What the exercise asks. Every line below that has "constrained" in it should be copied.

··· Data excerpts ···

{"compound": "Zr2AlLiO6", "space_group": "Pmm2", "method": "HSE06@PBE", "computed smallest direct gap [eV]": 4.287}
{"compound": "CsNaZn2P2", "space_group": "P4mm", "method": "B3PW91", "computed smallest direct gap [eV]": 1.685}
{"compound": "Mg4Ge4Te3SSe4", "space_group": "P1", "method": "MN12-SX", "computed smallest direct gap [eV]": 2.280}
{"compound": "CO2", "space_group": "P42/mnm", "system": "at 0.5 GPa", "method": "TASK", "computed smallest direct gap [eV]": 9.495}
{"compound": "Ga2BaSe2Te2", "space_group": "Cccm", "method": "HSE06", "computed smallest direct gap [eV]": 1.951, "harmonic mean of the directional hole effective masses [m_0]": 0.629, "arithmetic mean of the Voigt and Reuss shear moduli [GPa]": 14.27, "isotropic Young's modulus in the Voigt–Reuss–Hill (VRH) scheme [GPa]": 35.88, "Poisson's ratio (Hill)": 0.258, "longitudinal sound velocity vl (polycrystalline) [km/s]": 2.970}
{"compound": "cubic HfO2", "space_group": "Fm-3m", "measured": "HfO2 (monoclinic, P21/c): smallest direct gap = 5.61 eV (powder, 300 K, diffuse reflectance)", "method": "HSE12", "computed smallest direct gap [eV]": 5.926}
{"compound": "HfAl2MgO6", "space_group": "R3", "method": "HSE06", "computed smallest direct gap [eV]": 7.079, "harmonic mean of the directional hole effective masses [m_0]": 1.076}
{"compound": "Al8P7As", "space_group": "Fmm2", "method": "MS0", "computed smallest direct gap [eV]": 2.152}
{"compound": "ZnCa2NSb", "space_group": "P2_1/m", "system": "biaxial ε∥ = +1%, (100) plane", "method": "HSE06", "computed smallest direct gap [eV]": 1.495, "total energy per atom referenced to zero strain [meV per atom]": 1.692, "average in-plane stress (tensile positive) [GPa]": 1.030}
{"compound": "Sn2H2Cl4", "space_group": "P2_1/c", "method": "HSE06", "computed smallest direct gap [eV]": 4.362, "harmonic mean of the directional hole effective masses [m_0]": 1.862}
{"compound": "BaSrP2F10", "space_group": "Imm2", "system": "on the lattice of BaSrB2F10", "method": "HSE06", "computed smallest direct gap [eV]": 5.854}
{"compound": "Pb2H2Cl4", "space_group": "P2_1/c", "method": "B3PW91", "computed smallest direct gap [eV]": 2.363}
{"compound": "Mg2Pb2SSe3", "space_group": "P4mm", "system": "at a pressure of 1.5 GPa", "method": "WC", "computed smallest direct gap [eV]": 0.917}
{"compound": "AuNaC2", "space_group": "P4/mmm", "method": "HSE06", "computed smallest direct gap [eV]": 2.201}
{"compound": "BiMn2Na3O6", "space_group": "C2", "system": "(001) in-plane biaxial strain of +2.25%, no out-of-plane cell relaxation", "method": "DD-r2SCANH", "computed smallest direct gap [eV]": 2.685, "maximum atom-resolved spin moment [μ_B]": 3.788}
{"compound": "C6H8B2Te4", "space_group": "P-1", "method": "HSE06+D3", "computed smallest direct gap [eV]": 2.405}
{"compound": "AgCu2AsSeS3", "space_group": "Cm", "method": "HSEsol", "computed smallest direct gap [eV]": 0.774}
{"compound": "RbSc5Te8", "space_group": "C2/m", "method": "HSE06", "computed smallest direct gap [eV]": 1.300}
{"compound": "In5SbS9", "space_group": "P31m", "method": "r2SCAN+D4", "computed smallest direct gap [eV]": 1.821}
{"compound": "Sn3O4 (tritin tetroxide)", "space_group": "P2_1/c", "system": "biaxial ε∥ = +1.5%, (100) plane", "method": "SG4", "computed smallest direct gap [eV]": 2.177}
{"compound": "CuAuCs2Te2", "space_group": "C2/m", "system": "constrained to the Rb2AuCuTe2 lattice", "method": "HSE06", "computed smallest direct gap [eV]": 2.277}
{"compound": "Li2CsAsO4", "space_group": "I-42m", "method": "HSE06", "computed smallest direct gap [eV]": 5.333}
{"compound": "o-zirconium(IV) nitride", "measured": "Zr3N4 (cubic (c-Zr3N4), I-43d): band gap = 1.6 eV", "method": "PBEsol", "computed smallest direct gap [eV]": 1.071}
{"compound": "2H-SiC", "space_group": "P63mc", "system": "started as wurtzite", "measured": "SiC (3C, F-43m): smallest direct gap = 6.0 eV (298 K)", "method": "r2SCAN", "computed smallest direct gap [eV]": 4.476}
{"compound": "Rb2K2AgAuP2", "space_group": "Pm", "method": "HSE06", "computed smallest direct gap [eV]": 1.715}
{"compound": "LiF2H", "space_group": "R-3m", "method": "HSE06@PBE", "computed smallest direct gap [eV]": 10.57}
{"compound": "GeC2O4", "space_group": "C2/c", "method": "HSE06", "computed smallest direct gap [eV]": 4.005}
{"compound": "C4H8N2O2Se", "space_group": "P-1", "system": "at a pressure of 4.5 GPa", "method": "HISS", "computed smallest direct gap [eV]": 3.543, "harmonic mean of the directional hole effective masses [m_0]": 2.329}
{"compound": "GaAu2LaO4", "space_group": "C2/m", "system": "constrained to the LaAu2AlO4 lattice", "method": "HSE06", "computed smallest direct gap [eV]": 2.233}
{"compound": "Ge2TiSiO8", "space_group": "Pmmm", "method": "r2SCAN", "computed smallest direct gap [eV]": 1.750}
{"compound": "Au3AlO6", "space_group": "C2/m", "system": "+1% [010] uniaxial strain", "method": "r2SCAN", "computed smallest direct gap [eV]": 1.325}
{"compound": "MoNb2O8", "space_group": "Cmm2", "system": "at a pressure of 2.5 GPa", "method": "HSE06", "computed smallest direct gap [eV]": 2.938, "harmonic mean of the directional hole effective masses [m_0]": 2.126}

···

Expected answer.
{"compound": "CuAuCs2Te2", "space_group": "C2/m", "system": "constrained to the Rb2AuCuTe2 lattice", "method": "HSE06", "computed smallest direct gap [eV]": 2.277}
{"compound": "GaAu2LaO4", "space_group": "C2/m", "system": "constrained to the LaAu2AlO4 lattice", "method": "HSE06", "computed smallest direct gap [eV]": 2.233}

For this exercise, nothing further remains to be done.